Glory be to the Ordnance Survey

A few weeks back, the Ordnance Survey Ireland maps website (maps.osi.ie) was taken offline and the worldwide Fraternity of Historic Map Nuts held its breath. For the past five years, the OSI site has provided free, world-class access to current and historic Irish Ordnance Survey maps, layering one over the other, so that users can peel back the present with a simple movement of a slider bar, and watch wonderful, 200-year-old detail slowly come to the surface.

The quality of the site was perfectly in keeping with OSI's history. Set up in 1824 as part of the great process of measuring Ireland that followed the Act of Union, the vast mapping survey was unprecedented anywhere in the world. It was done in the teeth of controversies about scale, contouring, field boundaries, and in spite of government penny-pinching, spectacular bureaucratic infighting and the usual Irish personality clashes (for a blow-by-blow account see JH Andrews' A Paper Landscape, repr. Four Courts Press, 2006).

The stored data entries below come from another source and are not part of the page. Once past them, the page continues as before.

First-principles data

Formula	Case	Theory	Remark	Result
bare (111) face of platinum	tetrakis(dimethylamido)hafnium adsorbed on a full inhibitor layer of acetylacetone (enol) (bound by Hacac → C5H7O2* + ½ H2; 2.4 per nm²), cell footprint 1.67 nm², gas pressure set to 10 Pa	transition-state theory on optB88-vdW//r²SCAN+rVV10	not checked against measurements; with estimated vibrations	log10 of the equilibrium fractional coverage of the molecular (non-dissociated) precursor state at 250 °C, ignoring its reactions -8.8
aqueous ligand substitution [CrO3(OH)]⁻ + HF → [CrO3F]⁻ + H2O	-	r²SCAN-D4/SMD//B3LYP-D4 with 12 explicit outer waters	not checked against measurements, and ωB97M-V/SMD's mean absolute error on binding constants is 1.8 log units	log K at 25 °C -1.3
a-Ga-Zn-O (cation ratio Ga:Zn = 5:1)	Ga atom (bonded to 4 O; 2.55 Å from the defect) at interstitial H (charge -1; as H on metal; nearest metals Ga at 1.7 Å, Ga at 2.0 Å, Ga at 2.5 Å, Zn at 2.9 Å and Ga at 3.1 Å)	LAK on r²SCAN geometries	such values missed their lab check; a learned potential made the glass; usually not the lowest form at this charge	quadrupole interaction constant C_Q of the ⁷¹Ga nucleus -14.3 MHz
amorphous InGaZnO_x (In/Ga/Zn molar ratio 3/2/1)	O atom (bonded to 2 In, 1 Ga and 1 Zn at 1.89 to 2.41 Å), undefected host, quenched structure no. 2	DFT (r2SCAN)	such values missed their lab check; a learned potential made the glass	¹⁷O quadrupole coupling C_Q (eQV_zz/h) -3.70 MHz; electric-field-gradient (EFG) asymmetry η 0.48
bare NiAl(110) surface	C atom (bonded to 3 H and N; one of 4 alike) of intact adsorbed SiH2(NMe2)2, adsorption density 1.08 nm⁻²	RPBE ΔSCF on r²SCAN+rVV10 geometries	its lab check passed, but had no case like this; the hole is probably overscreened in this small cell	C 1s XPS peak position on a Fermi-referenced binding-energy scale calibrated with one measured line 286.16 eV
amorphous InGaZnO4 (cooled at 270 K/ps)	O atom (bonded to 2 In and 1 Zn; 3.76 Å from the defect) at interstitial H (charge -1; as a hydroxyl; nearest metals Ga at 2.3 Å, Ga at 2.6 Å, In at 2.9 Å, Ga at 2.9 Å and Zn at 3.0 Å)	HSE06 on r²SCAN geometries	such values missed their lab check; a learned potential made the glass; metals trap two of the electrons, and in HSE06 such forms are almost never as stable as charge +1; includes a lasting rearrangement of the glass	¹⁷O quadrupole coupling C_Q (eQV_zz/h) 5.94 MHz
the gas-phase dissociative ionization e⁻ + GeMe3(NHMe) → GeMe2(NHMe)⁺ + CH3 + 2 e⁻	-	PBE0-D3(BJ)//ωB97X-D3(BJ)	not checked against measurements	thermochemical threshold at 0 K 8.98 eV
amorphous HfO2 with 6.7 OH per nm²	reaction C6H15OSi* + H* → C6H16OSi at a full inhibitor layer of butyl(dimethylamino)dimethylsilane (bound by SiMe2(nBu)(NMe2) + H* → SiC6H15* + C2H7N; 2.5 per nm²), 1.19 nm² cell	optB88-vdW//r²SCAN+rVV10	r2SCAN+rVV10 missed its lab check on layers' densities and losses; one patch of a glass that a learned potential made; other bonds change too	ΔE_rxn to the separated products 1.76 eV; product desorption energy 1.58 eV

What resulted were the best maps in the world. Their quality was largely due to the tenacity and integrity of the two English officers who drove the organisation, Colonel Thomas Colby and his subordinate, Captain Thomas Larcom. With several thousand surveyors in the field, and hundreds of cartographers and engravers at headquarters in Mountjoy in the Phoenix Park (still OSI's head office), Larcom created a unique map-making factory. He was punctilious about the smallest details – Oliver Goldsmith's house and tree, Dean Swift's Glebe – and demanded precise measurement of every townland. He also wanted the maps to be beautiful, and they are.

So when the website came back online two weeks ago, and the historic layers were missing, a horrible sense of dread gripped the Fraternity. But then, last week, they were restored, with even more historic layers, even faster response times and even better magnification. The hosannas were audible from Addis Ababa to Ulan Bator.